I appear to be awful at describing the question so I'll try and describe the problem.


I want to add a random amount of heads to my creatures but I want to be able to determine several things. a) The minimum number of possible heads b) The maximum number of possible heads c) The probability of the number being high/low within the above values.


So i could add heads like so: addHeads(5, 10, 0.5); // should produce creatures with "around" 7.5 heads but they could have anywhere from 5 to 10.


So random number generation isn't the problem, but controlling and actually using them in a game is. :D



Answer



One way to do it is to apply a power function.
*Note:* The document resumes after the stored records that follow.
I$_8$InK$_3$PbTe$_3$ in No. 115 by ML-DFT-r2SCAN => predicted E$_g$ 1.29 eV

Keep in mind that the ML-estimated ionisation potential of Pb3P4 is 4.4 eV.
ML-r2SCAN+rVV10 predicts that tetragonal Bi2Ni2ScO4Se2 (I4/mmm) has an interband contribution to ε2 at 3 eV of 6.4.

ML-hybrid DFT (HSE06) predicts that orthorhombic Tl2GaF9 (C222_1) has a predicted lowest direct bandgap of 3.9 eV.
Compound; Space group; Case; Method; Remark; Result
BSe; R3̄m; Hᵢ; an ML model of the study of a defect (r2SCAN+rVV10, against HSE06's band edges); further charges may be stable; ΔE_f of the defect at midgap under optimal growth conditions for its formation 2.58 eV
C₇H₁₂N₄O₅; P2₁; -; ML-DFT (r2SCAN); -; κ_L (avg., isotopically pure, 300 K, r2SCAN-BTE) 1.35 W m⁻¹ K⁻¹
Y on InAlAs2(001); -; -; ML-DFT (r2SCAN); -; energy per unit interface area -3.10 J/m^2
TaIr/GaSb(110) stack; -; -; ML-r2SCAN with HSE06 band edges; this method failed a lab check; electron Schottky barrier 0.31 eV
Rh₃MgO₆; Cmmm; -; ML-DFT (r2SCAN); -; ω_p 1.97 eV
Ca₇BaF₁₆; P4₂/mnm; F hopping between interstitial positions, ion charge: -1, path: the easiest; ML-HSE06 on a learned potential's paths; -; activation energy for migration 0.48 eV
YCu₅/Ge(001) stack; -; -; ML-r2SCAN with HSE06 band edges; this method failed a lab check; electron Schottky barrier 0.31 eV
Ba₂Si₃O₁₂Ir₂(100); P2₁3; -; ML-DFT (r2SCAN); -; ionisation energy 4.96 eV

Surrogate-model predictions for materials that may not exist

According to ML-r2SCAN+rVV10 with HSE06 band edges, tetragonal ZnSnAs<sub>2</sub>(110) grown on cubic VFeSb(110) has a valence offset (film less substrate) of 0.03 eV.
At the ML-r2SCAN+rVV10 with HSE06 band edges level, R-3m Bi2Se3(0001) on Pbcn BiVO4(010) shows a valence offset (film less substrate) of 2.08 eV.
At the ML-r2SCAN+rVV10 with HSE06 band edges level, cubic CaF<sub>2</sub>(110) grown on cubic LuN(100) shows a valence offset (film less substrate) of -6.03 eV.
At the ML-r2SCAN+rVV10 with HSE06 band edges level, P-4m2 AlGaAs2(100) [zincblende (110)] on P4/nmm BiOI(001) shows a valence offset (film less substrate) of 1.70 eV.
| Formula | Symmetry | Theory | ρλ figure of merit along the worst transport axis [×10⁻¹⁶ Ω m²] |
|---|---|---|---|
| ZrTi4FePd10 | P-3 | ML-DFT-r2SCAN | 27.4 |
| RhNi7 | Pmmm | ML-DFT-r2SCAN | 8.3 |
| Sn19In10Zn3Sc2 | Ibam | ML-DFT-r2SCAN | 24.8 |
| Ru5Nb2TaB2 | P4/mbm | ML-DFT-r2SCAN | 124 |
| Li6Hg3In | P21/m | ML-DFT-r2SCAN | 22.6 |
| ordered Ca2In0.5Ga0.5 | Pccm | ML-r²SCAN+rVV10 | 90 |
| TiTaC2 | R-3m | ML-DFT-r2SCAN | 9.3 |
| ZnPd12Ni3 | P4/mmm | ML-DFT-r2SCAN | 10.2 |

Mn2MoSi in Fm-3m, cubic, point defect V_Mo⁰, Mo-rich conditions; ML-DFT-r2SCAN; formation energy 1.49 eV
W3MoS8 in P-6m2, hexagonal, point defect V_W⁰, W-rich conditions; ML-r2SCAN+rVV10; formation energy 6.94 eV
Ag7Pd9 in I4/mmm, tetragonal, point defect V_Pd⁰, Pd-rich conditions; ML-DFT-r2SCAN; formation energy 0.82 eV
Ba2Sr6Mg3Te4O23 in R3, neutral O vacancy, O-rich; ML-DFT-r2SCAN; formation energy 3.12 eV
Hf5Ge3 in P63/mcm, hexagonal, point defect V_Ge⁰, Ge-rich conditions; ML-DFT-r2SCAN; formation energy 4.00 eV
Ba2AgSi3 in P-62m, hexagonal, point defect V_Ba⁰, Ba-rich conditions; ML-DFT-r2SCAN; formation energy 3.16 eV
NaLa5Te7S in P-1, triclinic, point defect V_Te⁰, Te-rich conditions; ML-DFT-r2SCAN; formation energy 3.54 eV
Y5Sn2Bi2 in Cmce, orthorhombic, point defect V_Bi⁰, Bi-rich conditions; ML-r2SCAN+rVV10; formation energy 3.79 eV
TiPdSn in F-43m, cubic, point defect V_Sn⁰, Sn-rich conditions; ML-DFT-r2SCAN; formation energy 4.25 eV
TmCr9Cu4S17 in Pnma, orthorhombic, point defect V_Tm⁰, Tm-rich conditions; ML-DFT-r2SCAN; formation energy 6.29 eV
La4FeSn in Pbca, orthorhombic, point defect V_La⁰, La-rich conditions; ML-DFT-r2SCAN; formation energy 1.32 eV
Zn4TeSe3 in Pmm2, orthorhombic, point defect V_Zn⁰, Zn-rich conditions; ML-r2SCAN+rVV10; formation energy 2.66 eV
LuCuO3 in Pna21, orthorhombic, point defect V_O⁰, O-rich conditions; ML-DFT-r2SCAN; formation energy 1.72 eV
Fe3BeS4 in I-42m, tetragonal, point defect V_Fe⁰, Fe-rich conditions; ML-DFT-r2SCAN; formation energy 1.25 eV
Y3Pt2Au9 in Immm, orthorhombic, point defect V_Au⁰, Au-rich conditions; ML-DFT-r2SCAN; formation energy 0.66 eV
Na6Sn2Te7 in C2/c, monoclinic, point defect V_Te⁰, Te-rich conditions; ML-DFT-r2SCAN; formation energy 0.85 eV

Start with a random number in [0, 1] and then raise it to the power of some positive number. Powers < 1 will bias upward, i.e. the numbers will be more likely to be higher than lower within [0, 1], and powers > 1 will bias downward. Then use multiplication and addition to shift the range of numbers from [0, 1] to your desired range. In pseudocode:


function random(low, high, bias)
{
float r = rand01(); // random between 0 and 1
r = pow(r, bias);

return low + (high - low) * r;
}

// Examples:
random(5, 10, 1.0); // between 5 and 10, average is 7.5
random(5, 10, 0.5); // between 5 and 10, average is somewhere around 8.5
random(5, 10, 2.0); // between 5 and 10, average is somewhere around 6.5

Here's a plot of the second example:


enter image description here



On the horizontal is the initial random number in [0, 1] and on the vertical is the output. You can see that something like 75% of the initial range is mapped to values higher than 7.5, and 25% of the initial range is mapped below 7.5. So the result is that numbers generated by this function are more likely to be higher.